Consequently, the government of Bahrain continues its crackdown on freedom of association and expression by banning and dissolving Wa’ad in the same way as Al-Wefaq.
The decision to forcibly dissolve Wa’ad was, according to the Ministry of Justice, based on three cases in which Wa’ad has breached the Law on Political Association. After the dissolution of Al-Wefaq, Wa’ad had expressed solidarity with the group. They had also used the term "Martyrs of the Nations" whilst describing the execution of three men in January 2017. On the anniversary of the 14 February protests, Wa’ad issued a statement saying that Bahrain was in a “constitutional political crisis.”
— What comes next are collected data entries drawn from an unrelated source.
HSE06 run on LaLuSe2F2 [Amm2] finished: computed band gap = 3.42 eV
SG4 run on ordered Hf0.5Zr0.5Cr2 [F-43m] finished: computed band gap = 0.00 eV
r²SCAN run on PtRh2 intermetallic [P-3m1], on the lattice of PtPd2 finished: computed band gap = 0.00 eV
HISS run on strontium titanium nitride SrTiN2 [I-42d] finished: computed band gap = 4.06 eV; vs lab value: SrTiN2 (P4/nmm): band gap = 1.63 eV (polycrystal, optical absorption edge)
HSE06 run on In2SnGeN4 [I-42m] finished: computed band gap = 0.00 eV
HSE06 run on silver chromium oxide Ag2CrO2 [P-3m1] finished: computed band gap = 0.00 eV
HSE06 run on In5NP4 [R3m] finished: computed band gap = 0.00 eV
MS2 run on Ga3CuAs2Se2 [P-4m2] finished: computed band gap = 0.21 eV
| compound | symmetry | case | theory | remark | result |
|---|---|---|---|---|---|
| 2H-VSe2 | P63/mmc | sheet, 1 layer | rev-vdW-DF2+SOC | - | largest single-site spin moment (m_max) 1.020 μ_B; max. abs. orbital moment on a single atom 0.006 μ_B |
| triclinic ZnCrPO₅ | P1̄, No. 2 | - | MS-B86bl | - | largest single-site spin moment (m_max) 2.783 μ_B |
| wolframite-type ScTaO4 | P2/c | Nb substituting for Sc, 1 in 4 | DFT-HSE06 | doubtful | largest single-site spin moment (m_max) 1.116 μ_B |
| Rb₃NiO₂ | - | slab model of the (100) surface, thickness: approx. 9 Å | MS-B86bl | - | largest single-site spin moment (m_max) 0.849 μ_B |
| orthorhombic MgCoCrS₄ | Imma, No. 74 | - | mTASK | - | largest single-site spin moment (m_max) 3.337 μ_B |
| triclinic MnSb₂Te₄ | P1̄, No. 2 | - | DFT-r2SCAN | not the ground state | largest single-site spin moment (m_max) 4.270 μ_B |
| monoclinic Na₃Mn₂SbO₆ | C2/m, No. 12 | - | DFT-r2SCAN | - | largest single-site spin moment (m_max) 4.380 μ_B |
| rhombohedral BiAlO₃ | R3c, No. 161 | Nb incorporated on the Bi sublattice, 1 of 8 replaced | DFT-r2SCAN | doubtful | largest single-site spin moment (m_max) 1.149 μ_B |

Lyn Maalouf, Director of Research at Amnesty International’s Beirut Regional Office, has said that “by banning major political opposition groups, Bahrain is now heading towards total suppression of human rights.” The forcible dissolution of Wa’ad demonstrates that Bahrain is continuing to flagrantly attack freedom of expression and association in spite of recent recommendations made at the United Nations Universal Periodic Review.
The Bahraini government has also targeted individuals who are members, and leaders of, political opposition parties. On 20 March, the leader of Wa’ad, Ebrahim Sharif, was charged with "inciting hatred against the regime" under article 165 of Bahrain's penal code for messages he wrote on social media. Sharif was previously imprisoned from 2011 to 2015, and then again from 2015 to 2016 on similar charges stemming from his involvement in the pro-democracy movement and speeches he delivered. Sharif now faces up to three more years in prison if convicted of the charges against him. The seven tweets presented as evidence by the public prosecution covered a variety of topics. The posts on social media included a response to a statement by Tunisia’s Minister of Interior and a tweet of Amnesty International campaign materials on Bahraini prisoners of conscience. Sharif was questioned over messages relating to Abdulla Al-Ajooz, a Bahraini teenager who died in February 2017 during arrest. Sharif had questioned the official narrative of Al-Ajooz’s death, and referred to the deceased as a martyr. Sharif’s posts on social media were also critical of the MOJ decision to dissolve political opposition societies in Bahrain.
BCHR calls for all charges against Ebrahim Sharif to be dropped, and that the government lift restrictions on independent political and civil society space in Bahrain, with a view towards resuming a legitimate process of dialogue. BCHR further recommends that Wa’ad is reactivated, and that there is an open space for political parties and civil society to operate without fear of reprisals.